What you have to do | Give again, word for word, every line below from the one that has "shear strain between" through the one that has "Fermi velocity [10⁵", both included, and no others.

· · ·

{"compound": "orthorhombic Ba5ZnCd5", "space_group": "Amm2, #38", "method": "MS-B86bl", "density of states within about 0.4 eV of the Fermi level [states/eV per atom]": 0.879}
{"compound": "trigonal TaPt2S2Se4", "space_group": "P3m1, #156", "system": "-1% uniaxial strain along [11-20]", "method": "HSE06+D3(BJ)", "theoretical band gap [eV]": 0.00}
{"compound": "rhombohedral ordered PbS0.2Te0.8", "space_group": "R-3m, #166", "method": "AK13", "remark": "doubtful", "electron effective mass [m_e]": 0.30}
{"compound": "Rb2K2MgP2", "space_group": "R-3m", "system": "on the lattice of Rb2K2CdP2", "method": "r²SCAN", "bulk modulus [GPa]": 17}
{"compound": "rhombohedral ordered BiSbS0.5Te2.5", "space_group": "R3m, #160", "system": "+2% uniaxial strain along [11-20], other dimensions held", "method": "rev-vdW-DF2", "theoretical band gap [eV]": 0.26}
{"compound": "InSeI", "space_group": "P3m1", "method": "LDA", "theoretical smallest direct gap [eV]": 1.243}
{"compound": "monoclinic MnBPb", "space_group": "P21/m, #11", "system": "spins up-down-up-down", "method": "LDA", "density of states within about 0.4 eV of the Fermi level [states/eV per atom]": 0.683, "largest spin moment on one atom [μB]": 2.210, "energy relative to the parallel start [meV per Mn atom]": -41.29}
{"compound": "TaNiGa", "space_group": "P-62m", "method": "vdW-DF3-opt1", "density of states within about 0.2 eV of the Fermi level [states/eV per atom]": 0.479, "energy relative to the F-43m structure [meV/atom]": 21.81}
{"compound": "orthorhombic HNiTe2", "space_group": "Pmn21, #31", "method": "HSE06", "density of states within about 0.2 eV of the Fermi level [states/eV per atom]": 0.143}
{"compound": "trigonal NbMn8Fe3", "space_group": "P3m1, #156", "method": "N12", "formation energy [eV/atom]": 0.01}
{"compound": "trigonal Sn5C3Ge2", "space_group": "P3m1, #156", "system": "+1.12% shear strain between [1-100] and [11-20]", "method": "WC", "remark": "doubtful", "density of states within about 0.2 eV of the Fermi level [states/eV per atom]": 0.172}
{"compound": "HgCdTeSe", "space_group": "P4/mmm", "method": "MS-B86bl", "density of states within about 0.2 eV of the Fermi level [states/eV per atom]": 0.366, "mean Fermi velocity [10⁵ m/s]": 6.798}
{"compound": "tetragonal KNaPo", "space_group": "P4/nmm, #129", "method": "PET-MAD-S 1.6 (machine-learned potential)", "shear modulus (Hill average) [GPa]": 9.06, "Young's modulus (Hill average) [GPa]": 22.83, "elastic constant C11 [GPa]": 31.53, "elastic constant C12 [GPa]": 4.65, "elastic constant C13 [GPa]": 11.33, "elastic constant C33 [GPa]": 24.42}
{"compound": "orthorhombic KAlSTe", "space_group": "I212121, #24", "system": "on the lattice of AgAlSTe", "method": "PBEsol", "theoretical band gap [eV]": 2.29}
{"compound": "tetragonal AgBGeSe4", "space_group": "I-4, #82", "method": "r²SCAN", "hole mass (harmonic mean over directions) [m_e]": 1.168, "median energy of the optical transitions [eV]": 4.660}
{"compound": "orthorhombic Co5CuIn6", "space_group": "Cmmm, #65", "method": "TM", "theoretical band gap [eV]": 0.00}
{"compound": "trigonal ordered RePtSe2.5Te1.5", "space_group": "P3m1, #156", "method": "r2SCAN+SOC", "density of states within about 0.4 eV of the Fermi level [states/eV per atom]": 0.412, "largest orbital moment on one atom, in size [μB]": 0.036}
{"compound": "MgZn3O4", "space_group": "Pm", "method": "PBEsol", "lowest optical phonon at the zone centre (negative if imaginary) [cm⁻¹]": 90.95}
{"compound": "tetragonal CoPt2Pd", "space_group": "P4/mmm, #123", "method": "TASK", "theoretical band gap [eV]": 0.00}
{"compound": "hexagonal PtCu15", "space_group": "P-6m2, #187", "method": "SevenNet-0 (machine-learned potential)", "shear modulus (Hill average) [GPa]": 42.95, "Young's modulus (Hill average) [GPa]": 117.4, "elastic constant C11 [GPa]": 204.4, "elastic constant C12 [GPa]": 121.8, "elastic constant C13 [GPa]": 109.4, "elastic constant C33 [GPa]": 231.1}
{"compound": "tetragonal barium metatitanate", "space_group": "I4/m, #87", "method": "r²SCAN", "volume [Å³/atom]": 15.3, "measured": "BaTiO3 (R3m): volume = 12.83 Å³/atom (diffraction)"}
{"compound": "orthorhombic Ag3NbSeTe3", "space_group": "Ima2, #46", "system": "Cm order with 42% unlike pairs", "method": "LDA", "remark": "doubtful", "electron effective mass [m_e]": 1.02}
{"compound": "trigonal HfCo2NiSi5", "space_group": "P3m1, #156", "system": "+0.8% uniaxial strain along [0001]", "method": "MACE-MPA-0 (machine-learned potential)", "energy relative to the unstrained cell [meV/atom]": 0.491, "uniaxial stress, positive in tension [GPa]": 1.383}
{"compound": "orthorhombic TiCrAs2", "space_group": "Pmc21, #26", "method": "PET-OMat-S (machine-learned potential)", "volume [Å³/atom]": 16.9}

· · ·

Answer below |
{"compound": "trigonal Sn5C3Ge2", "space_group": "P3m1, #156", "system": "+1.12% shear strain between [1-100] and [11-20]", "method": "WC", "remark": "doubtful", "density of states within about 0.2 eV of the Fermi level [states/eV per atom]": 0.172}
{"compound": "HgCdTeSe", "space_group": "P4/mmm", "method": "MS-B86bl", "density of states within about 0.2 eV of the Fermi level [states/eV per atom]": 0.366, "mean Fermi velocity [10⁵ m/s]": 6.798}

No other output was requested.